- What Does the Latest Uber Decision Mean for Your Gig Business?
- September 4, 2015
- Law Firm: Mintz Levin Cohn Ferris Glovsky Popeo P.C. - Boston Office
- If you tuned in to my appearance a few months ago on Bloomberg Law Radio, you heard me bemoaning our legal system’s failure to catch up with the gig economy.
For those of you who don’t know, the term “gig economy” (also known as the “sharing economy”), refers to casual on-demand services undertaken by individuals yearning to fit “work” into their lifestyle unsullied by a traditional long-term employment relationship, employment regulations and other aggravations like payroll taxes. The casual worker concept appeals to businesses as well, especially those in beta mode that are not equipped to take on the tremendous responsibilities (and expense) of a W2’d workforce.
The problem of course is that laws and regulations drafted thirty years ago did not contemplate that people would actually elect to throw off the constraints of typical employment where they are told what to do, where to do it, and how it must be done, and instead elect to do their own thing - where, when and how they wished. Layer on top of that a bit of the nanny state mentality and it creates the perfect storm of non-bottom-line enhancing litigation.
So what is a reasonable gigster to do?
The decision to certify the class action in the pending Uber case (for most of the claims) wasn’t really all that much of a surprise. But the fight over misclassification is far from over. In the meantime, for those starting a business, or perhaps taking a fresh look at their business model in light of this ruling and the recent California Department of Labor Uber decision, here are some guidelines that might keep you out of trouble when the department of labor (or taxing authority) comes knocking:
- Make sure the person can do their own thing. The best indicia of an employment relationship is the employer’s right to tell someone what to do (or how to do it). And by the way, it isn’t how much supervision actually takes place (welcome to the real world of bad management), but whether the right to supervise exists.
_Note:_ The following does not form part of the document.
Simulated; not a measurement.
{"formula": "SrLaGe2", "space_group": "Pmc2_1", "property": "electric field gradients and quadrupole couplings", "method": {"name": "r²SCAN", "program": "dft", "known_error": "In our tests on 74 crystals, none a known magnet or with a U, 83 quadrupole couplings lay typically 10% from the measured ones, but small ones can be far off, and in four salts with nearly degenerate d orbitals Fe's Mössbauer splittings were mostly 1.6 to 3 times too large."}, "notes": ["The gradients are for atoms at rest. Vzz is the tensor's principal value of largest size. A coupling is the size of eQVzz/h, for the isotope's tabulated quadrupole moment Q (Stone, IAEA, INDC(NDS)-0833, 2021). A site's number counts its element's sites in the structure's order.", "The gradients are those of the magnetic state, whose order, uneven filling of the orbitals or slight distortion can give a site a gradient or an asymmetry that the structure's symmetry forbids. Where it makes a site's atoms differ, the largest is given. An NQR line leaves out the hyperfine field of that order, which would split it.", "The remaining notes are on the crystal's structure and ground state.", "r²SCAN can give a metal moments that are too large, or that the real one lacks, and can choose the wrong order."], "caution": "Some of these results are doubtful; see the notes after them.", "structure": {"cell": {"a": 4.145, "b": 6.155, "c": 8.672}, "sites": [["Sr", "2a", 0, 0.1321, 0], ["La", "2b", 0.5, 0.3602, 0.3632], ["Ge", "2a", 0, 0.3875, 0.6451], ["Ge", "2b", 0.5, 0.1396, 0.7133]], "relaxed_in": "r²SCAN", "starting_structure": "a calculated one from the Alexandria database"}, "values": {"sites": {"Sr": {"Vzz_1e21_V_per_m2": 2.26, "asymmetry": 0.27, "isotope": "87Sr", "quadrupole_coupling_size_MHz": 16.6, "highest_NQR_line_MHz": 2.76}, "La": {"Vzz_1e21_V_per_m2": 8.82, "asymmetry": 0.22, "Vzz_axis": "towards a neighbouring Ge", "isotope": "139La", "quadrupole_coupling_size_MHz": 43.9, "highest_NQR_line_MHz": 9.36}, "Ge1": {"Vzz_1e21_V_per_m2": -11.1, "asymmetry": 0.36, "isotope": "73Ge", "quadrupole_coupling_size_MHz": 52.6, "highest_NQR_line_MHz": 8.68}, "Ge2": {"Vzz_1e21_V_per_m2": -13.0, "asymmetry": 0.66, "isotope": "73Ge", "quadrupole_coupling_size_MHz": 61.7, "highest_NQR_line_MHz": 9.9}}}, "ground_state": {"method": "r²SCAN", "program": "dft", "energy_above_hull_meV_per_atom": 60, "magnetic_order": "ferromagnetic", "kind_of_order_is_decided_in_this_method": false}, "notes_on_the_results": {"notes": ["At Sr, Ge1 and Ge2, a coarser mesh of k-points may change the gradient by up to a quarter, or by 0.04 × 10²¹ V/m² where it is small.", "The remaining notes are on the crystal's structure and ground state.", "The magnetic order is undecided, since the lowest states are too close to rank with confidence."]}, "run_times": {"this_property": ["r²SCAN single point with electric field gradients, 2 runs (8 atoms, spin-polarised): 1.7 min (880 k-points) and 2.9 min (1,764 k-points) on 16 vCPUs (AMD EPYC)."]}}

- Tie the person to a contract. If you can let someone go just like that (which is the employment norm), that signals an employment relationship. But if the contractor has to actually finish the work they started, that helps the independent contractor classification.
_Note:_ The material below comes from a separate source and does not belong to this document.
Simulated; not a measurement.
{"formula": "AgCu2PdCl8", "space_group": "P2/m", "property": "Bader charges", "method": {"name": "r²SCAN+U+rVV10 (U = 3 eV on Cu), with Bader's analysis of the density", "program": "our DFT code", "known_error": "In our tests on over 100 crystals, our DFT code's and VASP's mean charges of an element differed by 0.01 e in the median, and by about 0.3 e at most, in perchlorates, where our DFT code's match a calculation with all the electrons."}, "notes": ["Sites are numbered by element in the order of the structure's list, and are given only where an element's atoms differ by 0.05 e or more.", "A Bader charge is not an oxidation state: in a salt it's usually smaller, and in an alloy it also counts how the atoms share the space.", "Our own script averages the atoms' charges, and gives any maximum of the density on a bond between two like atoms of a non-metal or metalloid to those atoms.", "The remaining notes are on the crystal's structure and ground state.", "r²SCAN+U+rVV10 can choose the wrong magnetic order, or give one to a crystal that really has none.", "Where Cu is beyond divalent, the gap and the moments can be false: r²SCAN with a U gave both to LaCuO₃, whose films are paramagnetic metals (Wang et al., arXiv:2504.07369, 2025)."], "caution": "The crystal's structure or ground state is in some doubt; see the notes after the results.", "values": {"mean_charges_e": {"Ag": 0.84, "Cu": 0.99, "Pd": 0.75, "Cl": -0.45}, "charges_of_unlike_sites_e": {"Cl1": -0.52, "Cl2": -0.48, "Cl3": -0.39}, "mean_basin_volumes_Å3": {"Ag": 17.2, "Cu": 11.4, "Pd": 16.7, "Cl": 26.9}}, "structure": {"cell": {"a": 5.928, "b": 6.76, "c": 6.785, "beta": 88.96}, "sites": [["Ag", "1a", 0, 0, 0], ["Cu", "2l", 0.5, 0.2516, 0.5], ["Pd", "1b", 0, 0.5, 0], ["Cl", "2m", 0.2842, 0, 0.3746], ["Cl", "2n", 0.2828, 0.5, 0.3776], ["Cl", "4o", 0.2404, 0.2628, 0.8688]], "relaxed_in": "r²SCAN+U+rVV10 (U = 3 eV on Cu)", "starting_structure": "a calculated one from the Alexandria database"}, "ground_state": {"method": "r²SCAN+U+rVV10", "program": "our DFT code", "energy_above_hull_meV_per_atom": 48, "magnetic_order": "antiferromagnetic", "kind_of_order_is_decided_in_this_method": false}, "notes_on_the_results": {"notes": ["The remaining notes are on the crystal's structure and ground state.", "The crystal's relaxation moved far from the starting structure.", "The magnetic order is undecided, since the lowest states are too close to rank with confidence.", "The crystal has moments on Ag, which has no U, and in our tests on such compounds so narrow a gap in r²SCAN+U+rVV10 was typically a seventh of HSE06's."]}, "run_times": {"this_property": ["Our DFT code, r²SCAN+U+rVV10 single point with Bader charges (24 atoms, 168 k-points, spin-polarised): 4.5 min on 16 vCPUs (Intel Xeon)."]}}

- Do they have their own gig? People who really are in business for themselves - as reflected by the incorporation of a business, a business tax identification number, business cards (and can you imagine), a shingle on main street, and the ability to perform services for other companies in addition to yours, likely have their own gig.
- Can your business run without them? Some courts have suggested that if gig workers perform the services that are at the core of your business, then they can’t be independent contractors. While it remains to be seen if this rule-swallowing approach continues to make sense and will become good law, this is another component to keep in mind when signing up service providers.
- Is it hard to do? People like accountants, auditors, financial planners, lawyers and other professionals have to go to school and often get licensed to do their jobs. The skill inherent in their jobs makes them experts (of a sort). The less skill necessary to get a job done, the less likely the person doing the job is a contractor.
- Make them bring their own stuff. If you supply someone with all the tools they need to do the job, then you are likely their employer. But if they bring (or invest in) their own materials, tools, and equipment, they are more like independent contractors.
- Labels matter. Though not in the way you would think. Calling someone an “independent contractor” is meaningless. But referring to “salary” or “wages” and other employment-like language in a contractor’s agreement will not help your cause.